To know their answers to these questions though, you’ll have to pay £1499.00 (or $2,418.00 US)! Clearly they believe that the market for reports on border security is also pretty ‘exciting’…

Campaigners uncover UK local government spending on CCTV

Using Freedom of Information requests, Big Brother Watch in the UK has managed to get hold of figures from many British local governments on how much they spend on CCTV surveillance systems.

According to the Press Association, the annual spend by 336 local councils on the installation and operation of CCTV cameras over a three year-period from 2007/08 and 2009/10 totalled £314,835,170.39 (around $400M US). That’s a large amount of money in an ‘age of austerity’… however it is still not complete as there are another 80 local governments who did not respond to the requests. Interestingly there were still some local governments, albeit only 15, who still did not operate public-area CCTV. That’s not to say that the local police forces in those areas did not, however. There are some cities in Britain, the exception rather than the rule, like Newcastle for instance, where police own and operate public CCTV cameras. I am not sure if these are the types of councils making the claims, and I will have to look at all the figures in greater detail.

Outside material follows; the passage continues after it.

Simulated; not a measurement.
{"formula": "ZnTa2O6", "space_group": "P4_2/mnm", "property": "relaxed structure and ground state", "method": {"name": "PBEsol", "program": "dft", "in_general": "The crystal is relaxed with density functional theory in a plane-wave PAW code, using PBEsol, a GGA functional, with spin. DFT starts from a learned potential's guess (PET-MAD or PET-OMat) where that lies near the starting structure, and from the starting structure too where the guess goes far. A few collinear magnetic orders are tried wherever a moment survives, and the relaxation keeps the starting symmetry unless such an order lowers it. All this is at 0 K, for perfectly ordered crystals, without zero-point energy, spin–orbit coupling, a Hubbard U or long-range dispersion forces.", "caveats": ["This is the trirutile form. The usual form is orthorhombic, so a measurement may be of that."]}, "structure": {"cell": {"a": 4.742, "c": 9.152}, "sites": [["Zn", "2a", 0, 0, 0], ["Ta", "4e", 0, 0, 0.3319], ["O", "4f", 0.3104, 0.3104, 0], ["O", "8j", 0.2955, 0.2955, 0.3232]], "relaxed_in": "PBEsol", "starting_structure": "a calculated one from the Materials Cloud three-dimensional crystals database, as copied in the data set Massive Atomic Diversity", "before_relaxation": {"space_group": "P4_2/mnm", "cell": {"a": 4.741, "c": 9.156}, "sites": [["Zn", "2a", 0, 0, 0], ["Ta", "4e", 0, 0, 0.332], ["O", "4f", 0.3104, 0.3104, 0], ["O", "8j", 0.2954, 0.2954, 0.3232]]}}, "values": {"volume_Å3_per_atom": 11.43, "density_g_per_cm3": 8.45, "formation_energy_eV_per_atom": -2.582, "band_gap_eV": 2.87, "least_direct_gap_eV": 2.87, "magnetic_order": "none"}, "notes_on_the_results": {"notes": ["Relaxed ZnTa₂O₆: space group P4_2/mnm, 18 atoms in the primitive cell, 11.43 Å³ per atom, 8.45 g/cm³", "Neighbours: Zn has 6 O (2 at 2.08 and 4 at 2.12 Å) [ZnO₆ octahedron, angles 81 to 99°]. Ta has 6 O (2 at 1.97, 2 at 1.98 and 2 at 2.00 Å) [TaO₆ octahedron, angles 79 to 96°]. O1 has 2 Ta at 2.00 Å and 1 Zn at 2.08 Å. O2 has 2 Ta at 1.97 and 1.98 Å and 1 Zn at 2.12 Å. The shortest Zn–Ta distance is 3.04 Å and Ta–Ta 3.08 Å.", "Formation energy: −2.582 eV per atom, from hcp Zn (space group P6_3/mmc), bcc Ta (space group Im-3m) and O₂ molecules.", "Magnetism: no moments survive from a start with parallel spins.", "Band gap (PBEsol): 2.87 eV, direct, at Γ."]}, "run_times": {"this_calculation": ["PBEsol single point, 2 runs (18 atoms): 11 s (75 k-points, spin-polarised) and 12 s (192 k-points) on 4 vCPUs (Intel Xeon).", "PBEsol relaxation (18 atoms, 75 k-points, 6 steps): 13 s on 4 vCPUs (Intel Xeon).", "PBEsol single point with band energies, 2 runs (18 atoms, 75 k-points): 9 s (bands at 3 k-points) and 17 s (bands at 58 k-points) on 4 vCPUs (Intel Xeon).", "Together these used 4.1 vCPU-minutes."]}}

The top ten spenders on CCTV over the three years were listed as:

  1. the city of Birmingham, Britain’s second-largest city, and controversial for its special scheme targeted at ‘Muslim’ areas, but also with a massively regenerated and semi-privatised city-centre. £10,476,874.00
  2. Sandwell metropolitan borough, a large urban area to the north-west of Birmingham £5,355,744.00
  3. the city of Leeds, in Yorkshire, whose downtown district is the epitome of the characterless, over-regenerated urban centre. £3,839,675.00,
  4. the city of Edinburgh, capital of Scotland, a wannabe global city, and former G8 meeting host, £3,600,560.00
  5. the borough of Hounslow, on the edge of urban and suburban west London, £3,573,186.45
  6. the borough of Lambeth, a diverse south London district, £3,431,301.00
  7. the city of Manchester, one of the cities we studied in our book on urban resilience, which put a huge amount in to CCTV in the downtown core the wake of a provisional IRA bombing, which has now also been gentrified out of recognition – it also has a signficant suburban gang problem, £3,347,310.00
  8. the borough of Enfield, a leafy north-east London suburb, £3,141,295.00
  9. the borough of Barnet, also in north London, £3,119,020.00
  10. the borough of Barking and Dagenham, in east London, on the borders with Essex, and another area of high racial tensions stoked by a strong local British National Party, £3,090,000.00.

Half of the top ten are London boroughs, outside of the centre of London, showing that CCTV is still diffusing outwards from the heavily surveilled core around the financial centre of the City of London and the government district of Westminster. Not surprisingly, the diffusion is also continuing primarily to the major urban centres beyond London, and the case of Sandwell perhaps shows that the greater Birmingham area is going through a similar process seen in London. In any case, public area video surveillance is not going away in the UK any time soon, and the new government will have to, at some time, demonstrate what it actually meant by introducing greater regulation of CCTV.